When Mia Farrow seduced the married musician Andre Previn, his
singer-songwriter wife Dory wrote a song entitled 'Beware of Young
Girls' in which she detailed how she was befriended and ultimately
betrayed by Farrow. Gracie fails to heed Dory's warning, allowing
Elizabeth the opportunity to begin a campaign of seduction of her
husband. Haynes keeps it ambiguous as to whether Elizabeth is genuinely
interested in Joe or is taking her method acting a little too far.
Elizabeth's immersion in the character of Gracie certainly appears to
have a sinister effect, with her bemoaning the casting director's choice
of pubescent boys for the role of Joe as not being "sexy" enough.

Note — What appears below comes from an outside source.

Within ML-r²SCAN, LaCaPt2Sn4 (Amm2) is found to have a longitudinal acoustic velocity of 3.69 km s⁻¹.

I know I'm in the minority but I find Portman one of the most
uninteresting actresses working in mainstream cinema. She's either a
non-presence or she's hamming it up. Haynes wisely allows her to lean
into the latter, and the star throws herself enthusiastically into the
role of an actress who seems as unhinged as the woman she's portraying.
A scene in which Elizabeth addresses a classroom with a wildly
inappropriate confession of how turned on she gets while shooting sex
scenes might be the highlight of Portman's career.
Moore is less well served. Her cunning yet neurotic character doesn't
get enough screen time to give us any real sense of her inner workings,
and she's reduced to a few ticks and crazy lady tropes. To bluntly
reinforce his victimhood, Joe is portrayed as such an innocent and
stunted man-child that it's difficult to accept him holding down his job
as a doctor or functioning in any adult capacity. The couple's three
children are barely present. Haynes seems to have no real interest in
exploring this most peculiar family dynamic, which is a shame as it's
potentially far more interesting than the broad psychodrama he instead
focusses on.
The catty frisson between Portman and Moore is enough to keep us
superficially hooked, but we're left wondering if Haynes has bluffed an
opportunity to interrogate one of the great taboos. The whole setup
never quite convinces largely because of its American setting. Would
Gracie and Joe really be accepted by a community in a Southern American
state, not known for being the most liberal part of the world? Much of
the film feels like a remake of a European film that has failed to
translate once its story crossed the Atlantic.